In support of the above conclusions see the following authorities:Morris v. Courts Company,
It appears from the evidence that Rossignol Crocy Inc. were mere pledgees of the stock by Jones for security of a debt owed by Jones to Rossignol Crocy Inc., and that expressly, under the contract between Rossignol Crocy Inc., and Jones, Rossignol Crocy Inc. had no right to sell or transfer the stock. If. however, Rossignol Crocy Inc., having the indicia of the right to sell and dispose *252
of the stock as above indicated, as it did, transferred the stock to Courts Company as security for money advanced to Rossignol Crocy Inc. by Courts Company, Jones would be estopped from recovering against Courts Company, but only to the extent of the amount of money which Courts Company had advanced to Rossignol Crocy Inc. on the stock. The only way in which Courts Company could become bona fide purchasers of the stock in question to any extent would be based on their detriment by reason of Jones's having put it in the power of Rossignol Crocy Inc. to cause such detriment. If Courts Company subsequently sold this stock for more than the amount of indebtedness which this stock secured, Courts Company would be liable to account to the plaintiff therefor. Since it appears, however, that not only the plaintiff's stock but other stock was acquired together by Courts Company as security for the $15,325 advanced by Courts Company to Rossignol Crocy Inc., and since it appears that Courts Company afterwards sold all of this stock, and it does not appear what such stock sold for, the evidence fails to sustain a plea of estoppel.

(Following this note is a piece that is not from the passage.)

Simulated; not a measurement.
{"formula": "NiGe2", "space_group": "Fm-3m", "property": "electron–phonon coupling and superconductivity", "method": {"name": "Harmonic phonons and their coupling to the electrons by linear response in r²SCAN, without spin–orbit coupling, and then the isotropic Eliashberg equations, with an assumed μ* of 0.13, the conventional value (arXiv:cond-mat/9604124), which we take at the phonons' root mean square energy", "program": "dft", "known_error": "In our tests on 39 superconductors it gave 0.3 to 5.5 times the measured transition temperature, and typically 1.3 times, on 20 its λ was typically 1.5 times the value inferred from experiment, and a few metals that hardly superconduct, or don't, got transitions of up to 12 K."}, "notes": ["The mesh of phonons stands for a supercell 12 Å wide. The electrons' smearing of 0.4 eV, with which the phonons were calculated, can hide a weak charge-density wave. For the sums over the Fermi surface, the phonons and their coupling were interpolated onto a much denser mesh.", "In our test, V and two compounds of Ni got three to five times their measured transitions, and other crystals that are rich in V, Cr or Ni may too.", "A transition temperature of zero means that none was found down to 0.1 K.", "Our own script gets the gap at 0 K, which is Δ and not 2Δ, from the isotropic transition by Mitrović's fit, the coherence length from that gap, and the penetration depth from λ and the plasma energy, as means over directions for a crystal without defects."], "caution": "Some of these results are doubtful; see the notes after them.", "structure": {"cell": {"a": 5.682}, "sites": [["Ni", "4a", 0, 0, 0], ["Ge", "8c", 0.25, 0.25, 0.25]], "relaxed_in": "r²SCAN", "starting_structure": "a calculated one from the Alexandria database"}, "values": {"electron_phonon_coupling_lambda": 0.4, "lambda_by_the_element_that_moves": {"Ni": 0.14, "Ge": 0.26}, "three_lowest_branches_share_of_lambda_percent": 57, "most_strongly_coupled_share_of_the_zone_that_gives_half_of_lambda_percent": 38, "superconducting_temperature_K": 0.24, "superconducting_temperature_at_other_mu_star_K": {"0.10": 0.58, "0.16": 0}, "superconducting_temperature_anisotropic_K": 0.4, "superconducting_temperature_by_mcmillans_formula_K": 0.28, "superconducting_temperature_by_allen_and_dynes_formula_K": 0.29, "superconducting_gap_meV": 0.036, "london_penetration_depth_nm": 36, "coherence_length_nm": 3600, "sommerfeld_coefficient_with_phonon_enhancement_mJ_per_K2_per_mol_of_formula_units": 3.4, "states_of_both_spins_at_fermi_level_per_eV_per_atom": 0.34, "plasma_energy_eV": 6.5, "root_mean_square_fermi_speed_1e6_m_per_s": 0.85, "coupling_weighted_logarithmic_mean_phonon_energy_meV": 14, "coupling_weighted_root_mean_square_phonon_energy_meV": 18, "lambda_times_mean_square_phonon_energy_meV2": 120, "phonon_energy_below_which_half_of_lambda_lies_meV": 15, "highest_phonon_energy_meV": 30}, "ground_state": {"method": "r²SCAN", "program": "dft", "energy_above_hull_meV_per_atom": 63, "magnetic_order": "none"}, "notes_on_the_results": {"notes": ["The anisotropic transition temperature is from equations that let the gap vary over the Fermi surface, and follow the density of states away from the Fermi level. At a quarter of that temperature, the middle 90% of the states at the Fermi level have gaps of 0.031 to 0.078 meV, a spread of 91% of their mean. With a transition under 1 K, that spread is unsure, and isn't among the values.", "With an eighth of the points on the mesh for the Fermi surface, λ comes out 1% lower, and the transition within 0.1 K. The full mesh's density of states is within 3% of the converged one. The phonons' own mesh wasn't refined. The phonons were calculated directly at none of the wavevectors that would double the primitive cell, so an instability there could be missed."]}, "run_times": {"this_property": ["r²SCAN single point (3 atoms, 6×6×6 k-mesh): 3 s on 4 vCPUs (Intel Xeon 6975P-C).", "r²SCAN relaxation, 2 runs (3 atoms, 5 steps): 4 s (9×9×9 k-mesh) and 6 s (17×17×17 k-mesh) on 4 vCPUs (AMD EPYC 9R45).", "r²SCAN DFPT electron–phonon coupling with its ground state, Boltzmann resistivity and Eliashberg equations (3 atoms, 9×9×9 k-mesh, 3×3×3 q-mesh, 24×24×24 fine k- and q-mesh): 4.2 min on 16 vCPUs (AMD EPYC).", "Together these used 68 vCPU-minutes."]}}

A person pleading an estoppel has the burden of sustaining the plea. Harris v. Neil,
The fact that Rossignol Crocy Inc. under a contract with Courts Company had authorized them to sell whatever stocks and other securities of Rossignol Crocy Inc. Courts Company had in their possession to satisfy past indebtedness of Rossignol Crocy Inc. to them would not give Courts Company authority to sell this stock, the title to which was in Rossignol Crocy Inc. only as security for a debt, and to which Courts Company had no rights, except as security for the money advanced thereon to Rossignol Crocy Inc., and to apply the proceeds of such sale on a pre-existing indebtedness of Rossignol Crocy Inc. While Courts Company were the agents of Jones to sell the stock, and may have so acted in selling the stock, Courts Company could retain from the proceeds of the sale what they were legally entitled to before accounting to Jones.
The evidence was sufficient to authorize a finding for the plaintiff, and therefore did not demand the verdict directed for the defendants. The court erred in directing a verdict for the defendants.